■ Selected excerpt
Iddy Approved: Pen & Paper Games

Ideally, the DM receives help organizing the game, but one of the biggest challenges is finding players. Other than direct referrals from players already participating in the gaming group, the best source for new players I have found is – without a doubt – Pen & Paper Games. Below, I discuss why Pen & Paper Games is so useful in another installment of Iddy Approved.

A common issue for gaming groups is player turnover. The players in my group over the past two years have ranged in age from early-20s to mid-40s. That age range is not the most conducive to consistent periods of free time. Players have multiple commitments, including (but not limited to) their education, family and occupation. Forming a gaming group of five or more players is a challenge. But keeping that group together for an extended campaign is damn-near impossible.

It is often on the shoulders of the DM to organize and schedule gaming sessions. It is helpful if the DM enlists another player in the game to assist with campaign management and organization. The percentage of DMs who host is likely high, but I have the good fortune of playing in the awesome game room of one of my players, AJ (who has his own blog, Dungeon Maestro.

■ Instructions to follow
According to the Pen & Paper Games article, what age range have the players in the writer's group spanned over the past two years?

■ Supplied entries
- PbSn3 in contact with amorphous Al2O3: ML-r²SCAN (remark: a learned potential made the glass; this method failed a lab check) effective work function (EWF) 4.3 eV
- orthorhombic Ba3La6Al10Zn4O31 (Cmcm): ML-HSE06 electronic dielectric constant 3.4
- junction between Ge and Sn0.0625Si0.9375, (110) orientation, at the in-plane lattice constant of AlAs0.25P0.75: ML-HSE06 with spin–orbit coupling (remark: this method failed a lab check) band offset CBM(second layer) − CBM(first layer) -0.3 eV
- amorphous La48Si36Ba16 oxynitride with 48% N: ML-r²SCAN (remark: a learned potential made the glass) static relative permittivity εr 20
- monoclinic Mn5Ga3 (C2/c): ML-r²SCAN B0 83 GPa
- monoclinic La8CoBi2 (C2/m): ML-r²SCAN E_f -0.4 eV/atom
- amorphous Si0.55In0.4Al0.05O1.775: ML-r2SCAN+rVV10 (remark: a learned potential made the glass) gravimetric density 4.1 g/cm3
- RaWO3F2 (Ama2): ML-HSE06 electronic dielectric constant 3.0
- junction between Ga0.1875In0.8125As and Al0.5625In0.4375Sb, (001) orientation, at the in-plane lattice constant of InP: ML-HSE06 with spin–orbit coupling (remark: this method failed a lab check) band offset VBM(first layer) − VBM(second layer) -0.7 eV
- amorphous Zr0.64Ta0.18La0.18O2: ML-r2SCAN+rVV10 (remark: a learned potential made the glass) ΔEf -3.6 eV/atom
- monoclinic Rb2Co(SO4)2·6H2O (P21/c): ML-r2SCAN+U predicted E_gap 4.0 eV
- Ba2InAlSe5 (Cmc21): ML-r2SCAN+rVV10 B0 39 GPa
- Cu3Hg (Fm-3m): ML-PBEsol with spin–orbit coupling electrical resistivity at 300 K 6 uOhm cm
- Ba4PdCu (P2/m): ML-r2SCAN+rVV10 shear modulus μ 6 GPa
- orthorhombic Y2NiIr (Amm2), neutral iridium vacancy defect, under iridium-rich conditions: ML-r²SCAN defect formation enthalpy ΔHf 1.8 eV
- orthorhombic V2MoSi6 (C222): ML-r²SCAN plasma frequency 2.1 eV
- amorphous Ta0.61Al0.22Hf0.17O2.195: ML-r2SCAN+rVV10 (remark: a learned potential made the glass) Young's modulus 105 GPa
- orthorhombic CoNi2Ge6 (Immm): ML-PBEsol electrical resistivity at 300 K 13 uOhm cm
- cubic calcia (Fm-3m), vacancy-mediated calcium self-diffusion, ion charge: 2, path: the easiest: ML-HSE06 on a learned potential's paths E_mig 2.0 eV
- cubic GaN(110)/tetragonal CuGaS2(110) stack, lattice match 2: ML-r2SCAN+rVV10 (remark: this method failed a lab check) interfacial work of separation 1.3 J/m^2
- amorphous Hf0.81Ti0.19O2: ML-r2SCAN with HSE06's shift (remark: a learned potential made the glass; this method failed a lab check) predicted Tauc gap 4.3 eV
- ZrRuPdGa (P4/mmm), (113) surface: ML-r²SCAN surface energy 1.8 J/m^2
- cubic KCl(100)/rock-salt TbAs(100) stack, lattice match 2: ML-r2SCAN+rVV10 (remark: this method failed a lab check) interfacial work of separation 0.4 J/m^2
- monoclinic Na17Fe5O16 (Cm), (121) face, from the bulk band edges: ML-HSE06 ionisation energy 4.1 eV
- CrB/H-terminated diamond(100) stack: ML-r2SCAN with HSE06 band edges (remark: this method failed a lab check) ΦBn 4.9 eV
- rhombohedral SrCd15Be8O24 (R-3): ML-r2SCAN+rVV10 (remark: without LO-TO splitting) maximum zone-center phonon frequency (no LO-TO splitting) 907 cm-1
- I-42d AgInS2(110) on P41212 SiO2(101), fit 2: ML-r2SCAN+rVV10 with HSE06 band edges band offset VBM(film) − VBM(substrate) 3.0 eV
- Os3Hf in contact with amorphous ZrO2: ML-r²SCAN (remark: a learned potential made the glass) unrelaxed interfacial separation energy per unit area 3.5 J/m^2
- amorphous Si96B4 oxide: ML-r²SCAN (remark: a learned potential made the glass) static relative permittivity εr 3.7
- V2CuRh (Cmmm): ML-r²SCAN plasma frequency 4.7 eV
- orthorhombic La2Zn3Sn (Fmmm): ML-r²SCAN plasma frequency 2.4 eV
- Nb12ReIr11Au3 (Pm): ML-r²SCAN B0 262 GPa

■ The answer
From early-20s to mid-40s.